BEGIN PROVIDED PASSAGE

Chili-Glazed Pork Ribs

  4.1 – 14 reviews  • Pork
Level: Easy
Total: 4 hr
Prep: 1 hr
Cook: 3 hr
Yield: 6-8 servings

Ingredients

  1. 2 racks pork spareribs (about 6 pounds)
  2. Kosher salt
  3. 3 tablespoons packed light brown sugar
  4. 2 cloves garlic, minced
  5. 2 teaspoons fresh thyme
  6. 3 tablespoons ancho chili powder
  7. Freshly ground black pepper
  8. 1/4 teaspoon cayenne pepper
  9. 3 cups apple cider
  10. 3 tablespoons ketchup
  11. 2 tablespoons dijon mustard
  12. 2 teaspoons Worcestershire sauce

Instructions

  1. Make shallow cuts between the ribs on the bone side with a sharp knife, piercing just the membrane.
  2. Mix 1 tablespoon salt, the brown sugar, garlic, thyme, chili powder, 1/4 teaspoon black pepper and the cayenne in a bowl. Rub the spice mixture evenly over the ribs. Place the ribs on a rack in a roasting pan, loosely cover and refrigerate at least 4 hours or overnight.
  3. Meanwhile, combine the cider, ketchup, mustard and Worcestershire sauce in a saucepan over medium heat and simmer until reduced to about 2 cups, about 30 minutes. Cover and set aside.
  4. Preheat a grill to low heat on one side. Cook the ribs bone-side down on the cooler side of the grill, covered, until tender, about 2 hours 30 minutes. (If using a charcoal grill, add more charcoal as needed to maintain the temperature.) Continue to cook, uncovering every 10 minutes to baste with the sauce, until the ribs are glazed, about 40 more minutes. Remove from the grill and cut into pieces.

END PROVIDED PASSAGE

__REQUIRED WORK__:
Do these statements agree with the recipe for chili-glazed pork ribs? For each one, answer yes or no and quote the exact words of the recipe that decide it.
1. The shallow cuts are made on the bone side of the ribs.
2. The sauce is simmered until about 3 cups are left.
3. During the final stage of cooking, the ribs are uncovered every 10 minutes for basting.

BEGIN INFORMATION

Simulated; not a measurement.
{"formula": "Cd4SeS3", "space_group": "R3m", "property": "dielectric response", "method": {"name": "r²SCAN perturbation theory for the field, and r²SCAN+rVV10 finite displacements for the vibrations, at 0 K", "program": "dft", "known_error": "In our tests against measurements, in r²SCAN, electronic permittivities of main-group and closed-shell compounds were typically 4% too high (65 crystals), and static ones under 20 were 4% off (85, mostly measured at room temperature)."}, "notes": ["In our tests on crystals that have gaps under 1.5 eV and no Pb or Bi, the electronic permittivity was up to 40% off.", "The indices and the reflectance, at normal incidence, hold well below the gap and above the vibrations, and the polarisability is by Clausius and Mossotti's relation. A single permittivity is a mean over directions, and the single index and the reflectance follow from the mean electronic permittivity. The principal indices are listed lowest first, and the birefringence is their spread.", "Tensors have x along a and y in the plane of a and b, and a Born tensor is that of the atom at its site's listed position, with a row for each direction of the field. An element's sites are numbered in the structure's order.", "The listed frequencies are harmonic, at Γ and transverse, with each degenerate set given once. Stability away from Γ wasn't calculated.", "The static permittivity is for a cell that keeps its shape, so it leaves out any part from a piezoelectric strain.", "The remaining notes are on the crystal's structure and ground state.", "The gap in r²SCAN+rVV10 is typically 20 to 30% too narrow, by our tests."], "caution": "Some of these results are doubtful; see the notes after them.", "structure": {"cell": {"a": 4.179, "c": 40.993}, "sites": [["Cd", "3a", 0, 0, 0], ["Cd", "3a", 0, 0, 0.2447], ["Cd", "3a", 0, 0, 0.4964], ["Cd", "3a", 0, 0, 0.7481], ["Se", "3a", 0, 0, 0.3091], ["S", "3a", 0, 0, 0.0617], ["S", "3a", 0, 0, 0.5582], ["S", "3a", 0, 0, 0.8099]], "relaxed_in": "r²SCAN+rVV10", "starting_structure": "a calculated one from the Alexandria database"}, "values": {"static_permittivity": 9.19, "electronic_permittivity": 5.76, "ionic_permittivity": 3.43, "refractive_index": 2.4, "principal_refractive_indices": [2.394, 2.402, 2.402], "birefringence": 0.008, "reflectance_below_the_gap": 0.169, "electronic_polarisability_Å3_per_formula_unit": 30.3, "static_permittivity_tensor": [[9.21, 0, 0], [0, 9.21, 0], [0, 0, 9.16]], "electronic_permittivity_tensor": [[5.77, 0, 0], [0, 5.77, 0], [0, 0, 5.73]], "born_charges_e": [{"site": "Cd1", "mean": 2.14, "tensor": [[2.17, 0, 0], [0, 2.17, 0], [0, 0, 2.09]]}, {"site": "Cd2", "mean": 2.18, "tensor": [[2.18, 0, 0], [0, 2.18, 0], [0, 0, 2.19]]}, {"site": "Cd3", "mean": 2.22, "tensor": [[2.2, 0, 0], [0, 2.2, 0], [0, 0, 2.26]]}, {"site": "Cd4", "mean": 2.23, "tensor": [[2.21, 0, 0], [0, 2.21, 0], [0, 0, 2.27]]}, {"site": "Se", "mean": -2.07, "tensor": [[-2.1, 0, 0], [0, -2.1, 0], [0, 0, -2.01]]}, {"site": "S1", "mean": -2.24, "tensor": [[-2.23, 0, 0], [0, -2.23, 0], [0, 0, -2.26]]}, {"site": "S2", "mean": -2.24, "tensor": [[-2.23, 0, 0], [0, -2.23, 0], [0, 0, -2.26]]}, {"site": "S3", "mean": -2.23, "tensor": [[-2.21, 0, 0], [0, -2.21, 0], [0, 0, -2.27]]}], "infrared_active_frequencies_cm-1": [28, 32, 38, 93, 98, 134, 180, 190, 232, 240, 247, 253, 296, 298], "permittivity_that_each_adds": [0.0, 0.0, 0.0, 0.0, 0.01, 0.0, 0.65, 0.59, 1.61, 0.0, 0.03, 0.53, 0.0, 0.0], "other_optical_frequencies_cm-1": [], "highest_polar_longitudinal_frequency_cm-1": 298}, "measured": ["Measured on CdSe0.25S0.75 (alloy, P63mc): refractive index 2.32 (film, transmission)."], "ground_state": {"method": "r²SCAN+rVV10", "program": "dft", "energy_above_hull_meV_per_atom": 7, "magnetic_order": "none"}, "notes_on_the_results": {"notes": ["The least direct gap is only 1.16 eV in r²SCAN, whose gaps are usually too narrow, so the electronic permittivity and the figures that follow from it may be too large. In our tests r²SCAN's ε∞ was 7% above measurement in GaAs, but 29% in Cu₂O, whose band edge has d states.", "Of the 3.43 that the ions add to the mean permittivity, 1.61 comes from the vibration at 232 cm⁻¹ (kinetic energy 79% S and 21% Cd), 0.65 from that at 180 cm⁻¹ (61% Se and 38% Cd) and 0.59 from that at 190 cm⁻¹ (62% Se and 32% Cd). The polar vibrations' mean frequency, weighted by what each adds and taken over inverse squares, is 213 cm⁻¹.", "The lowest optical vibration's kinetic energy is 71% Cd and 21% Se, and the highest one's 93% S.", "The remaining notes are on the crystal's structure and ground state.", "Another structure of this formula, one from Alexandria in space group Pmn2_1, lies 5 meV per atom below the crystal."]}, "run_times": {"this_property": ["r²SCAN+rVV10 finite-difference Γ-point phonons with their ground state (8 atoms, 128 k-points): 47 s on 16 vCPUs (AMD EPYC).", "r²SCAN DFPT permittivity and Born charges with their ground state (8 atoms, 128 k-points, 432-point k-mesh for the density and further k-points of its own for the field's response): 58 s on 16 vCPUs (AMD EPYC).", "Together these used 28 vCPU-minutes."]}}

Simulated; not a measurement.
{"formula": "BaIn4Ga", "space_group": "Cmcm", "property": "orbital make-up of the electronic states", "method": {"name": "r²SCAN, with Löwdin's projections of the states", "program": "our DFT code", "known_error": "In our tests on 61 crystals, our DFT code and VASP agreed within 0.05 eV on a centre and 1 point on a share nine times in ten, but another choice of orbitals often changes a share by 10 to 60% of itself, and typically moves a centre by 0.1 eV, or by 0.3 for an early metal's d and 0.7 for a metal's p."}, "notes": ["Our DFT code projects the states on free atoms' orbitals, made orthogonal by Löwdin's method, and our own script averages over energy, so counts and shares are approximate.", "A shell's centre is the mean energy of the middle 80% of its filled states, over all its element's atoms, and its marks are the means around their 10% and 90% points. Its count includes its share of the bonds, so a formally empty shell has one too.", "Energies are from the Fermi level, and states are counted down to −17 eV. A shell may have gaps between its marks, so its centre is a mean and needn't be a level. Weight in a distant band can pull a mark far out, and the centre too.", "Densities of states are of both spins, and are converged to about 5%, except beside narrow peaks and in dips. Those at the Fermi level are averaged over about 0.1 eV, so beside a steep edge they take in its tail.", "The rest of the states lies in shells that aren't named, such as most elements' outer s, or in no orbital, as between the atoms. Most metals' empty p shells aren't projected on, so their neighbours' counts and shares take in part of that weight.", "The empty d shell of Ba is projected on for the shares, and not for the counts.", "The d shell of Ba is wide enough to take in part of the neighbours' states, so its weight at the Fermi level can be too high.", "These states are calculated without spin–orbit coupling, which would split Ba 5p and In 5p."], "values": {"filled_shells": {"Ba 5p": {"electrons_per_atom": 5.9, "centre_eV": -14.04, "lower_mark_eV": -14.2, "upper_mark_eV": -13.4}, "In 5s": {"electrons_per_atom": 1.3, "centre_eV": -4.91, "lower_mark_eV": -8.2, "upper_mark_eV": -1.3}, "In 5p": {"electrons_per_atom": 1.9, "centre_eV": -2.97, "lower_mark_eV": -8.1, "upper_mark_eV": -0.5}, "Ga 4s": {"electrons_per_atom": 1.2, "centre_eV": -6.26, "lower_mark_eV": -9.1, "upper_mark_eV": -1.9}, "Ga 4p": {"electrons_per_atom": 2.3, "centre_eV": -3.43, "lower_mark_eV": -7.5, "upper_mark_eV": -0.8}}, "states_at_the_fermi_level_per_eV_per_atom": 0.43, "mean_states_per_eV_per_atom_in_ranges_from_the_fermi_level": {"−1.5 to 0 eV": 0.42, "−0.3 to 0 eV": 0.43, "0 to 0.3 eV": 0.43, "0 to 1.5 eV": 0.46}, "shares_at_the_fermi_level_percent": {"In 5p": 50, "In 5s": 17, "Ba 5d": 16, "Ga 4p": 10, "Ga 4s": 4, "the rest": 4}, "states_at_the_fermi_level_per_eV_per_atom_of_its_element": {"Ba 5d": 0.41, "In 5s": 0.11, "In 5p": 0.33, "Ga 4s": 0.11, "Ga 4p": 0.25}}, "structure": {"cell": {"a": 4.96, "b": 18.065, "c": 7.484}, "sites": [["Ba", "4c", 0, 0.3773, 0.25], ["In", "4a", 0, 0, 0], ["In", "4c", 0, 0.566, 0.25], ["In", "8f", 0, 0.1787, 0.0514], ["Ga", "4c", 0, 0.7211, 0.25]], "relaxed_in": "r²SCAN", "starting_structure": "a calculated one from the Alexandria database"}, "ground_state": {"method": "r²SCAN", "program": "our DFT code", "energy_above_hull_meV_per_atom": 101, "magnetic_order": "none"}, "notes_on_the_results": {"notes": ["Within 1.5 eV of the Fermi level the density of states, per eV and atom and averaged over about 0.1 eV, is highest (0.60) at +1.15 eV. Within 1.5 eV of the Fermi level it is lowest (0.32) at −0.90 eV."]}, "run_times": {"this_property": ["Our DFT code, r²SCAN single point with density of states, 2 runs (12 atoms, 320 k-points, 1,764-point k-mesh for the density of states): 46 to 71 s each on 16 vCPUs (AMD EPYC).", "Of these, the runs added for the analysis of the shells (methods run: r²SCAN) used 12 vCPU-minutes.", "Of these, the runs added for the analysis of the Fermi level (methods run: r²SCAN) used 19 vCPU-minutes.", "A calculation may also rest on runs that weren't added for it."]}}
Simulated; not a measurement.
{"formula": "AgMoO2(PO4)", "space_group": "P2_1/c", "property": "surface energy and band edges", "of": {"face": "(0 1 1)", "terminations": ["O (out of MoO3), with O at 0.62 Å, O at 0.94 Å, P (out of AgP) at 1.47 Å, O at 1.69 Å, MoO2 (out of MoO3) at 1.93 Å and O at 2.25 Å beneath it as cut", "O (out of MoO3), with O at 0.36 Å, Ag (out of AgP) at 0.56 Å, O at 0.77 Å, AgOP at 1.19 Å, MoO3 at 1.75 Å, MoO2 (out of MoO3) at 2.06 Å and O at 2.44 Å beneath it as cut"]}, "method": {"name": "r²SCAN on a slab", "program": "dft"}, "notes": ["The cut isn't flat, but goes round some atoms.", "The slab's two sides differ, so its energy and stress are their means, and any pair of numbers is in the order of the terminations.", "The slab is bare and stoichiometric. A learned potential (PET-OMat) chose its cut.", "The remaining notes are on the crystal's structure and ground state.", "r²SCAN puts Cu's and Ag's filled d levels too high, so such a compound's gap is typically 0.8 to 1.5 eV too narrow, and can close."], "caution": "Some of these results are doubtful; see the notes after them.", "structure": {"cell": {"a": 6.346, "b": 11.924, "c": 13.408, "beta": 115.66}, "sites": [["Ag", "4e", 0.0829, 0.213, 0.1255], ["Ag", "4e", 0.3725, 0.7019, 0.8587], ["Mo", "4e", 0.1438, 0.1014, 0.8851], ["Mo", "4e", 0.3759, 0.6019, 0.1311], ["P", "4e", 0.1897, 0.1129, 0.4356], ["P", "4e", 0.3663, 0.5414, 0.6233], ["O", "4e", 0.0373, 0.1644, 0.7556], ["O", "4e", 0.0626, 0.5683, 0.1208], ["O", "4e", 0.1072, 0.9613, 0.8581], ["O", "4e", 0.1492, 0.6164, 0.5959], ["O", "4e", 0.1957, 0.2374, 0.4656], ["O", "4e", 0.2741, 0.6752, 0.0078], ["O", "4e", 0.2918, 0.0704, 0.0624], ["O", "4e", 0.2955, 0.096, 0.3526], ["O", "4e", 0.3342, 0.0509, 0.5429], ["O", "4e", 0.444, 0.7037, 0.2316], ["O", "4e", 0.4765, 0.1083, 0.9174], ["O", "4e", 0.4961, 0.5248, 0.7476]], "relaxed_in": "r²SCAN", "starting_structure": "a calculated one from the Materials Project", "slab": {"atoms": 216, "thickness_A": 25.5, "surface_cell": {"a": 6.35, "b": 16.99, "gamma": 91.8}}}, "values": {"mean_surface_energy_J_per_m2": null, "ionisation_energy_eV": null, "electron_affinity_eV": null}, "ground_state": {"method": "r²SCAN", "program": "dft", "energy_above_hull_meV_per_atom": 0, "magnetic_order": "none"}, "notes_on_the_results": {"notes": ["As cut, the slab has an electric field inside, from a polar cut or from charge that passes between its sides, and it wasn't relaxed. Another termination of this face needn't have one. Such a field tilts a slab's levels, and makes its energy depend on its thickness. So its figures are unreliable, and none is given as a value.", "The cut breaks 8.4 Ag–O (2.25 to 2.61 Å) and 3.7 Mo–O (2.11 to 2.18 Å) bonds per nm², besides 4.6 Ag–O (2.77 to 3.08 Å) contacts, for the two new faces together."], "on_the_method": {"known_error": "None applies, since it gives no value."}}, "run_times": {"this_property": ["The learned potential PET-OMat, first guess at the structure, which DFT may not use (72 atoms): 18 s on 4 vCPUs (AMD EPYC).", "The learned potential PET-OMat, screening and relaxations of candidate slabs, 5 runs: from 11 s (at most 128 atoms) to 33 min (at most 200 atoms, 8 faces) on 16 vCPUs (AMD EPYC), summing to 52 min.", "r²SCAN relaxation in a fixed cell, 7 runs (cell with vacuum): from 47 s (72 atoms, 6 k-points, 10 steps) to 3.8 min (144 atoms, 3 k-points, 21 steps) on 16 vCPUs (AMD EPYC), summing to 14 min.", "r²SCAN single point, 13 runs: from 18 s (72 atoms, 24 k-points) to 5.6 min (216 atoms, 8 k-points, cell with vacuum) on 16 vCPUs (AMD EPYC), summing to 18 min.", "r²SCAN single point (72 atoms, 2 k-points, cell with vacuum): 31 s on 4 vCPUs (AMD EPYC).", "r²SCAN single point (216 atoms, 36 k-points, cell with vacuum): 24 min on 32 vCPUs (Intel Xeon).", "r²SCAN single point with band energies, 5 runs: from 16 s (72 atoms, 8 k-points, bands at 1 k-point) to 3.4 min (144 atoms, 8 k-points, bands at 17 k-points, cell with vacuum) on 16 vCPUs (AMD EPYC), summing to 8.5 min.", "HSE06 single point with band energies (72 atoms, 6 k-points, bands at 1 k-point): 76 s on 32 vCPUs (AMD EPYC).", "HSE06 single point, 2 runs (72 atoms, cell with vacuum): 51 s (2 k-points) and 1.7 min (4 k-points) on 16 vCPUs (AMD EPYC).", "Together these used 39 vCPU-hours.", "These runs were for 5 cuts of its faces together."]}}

END INFORMATION

__RESPONSE AREA__:
1. Yes: "Make shallow cuts between the ribs on the bone side"
2. No: "simmer until reduced to about 2 cups"
3. Yes: "uncovering every 10 minutes to baste with the sauce"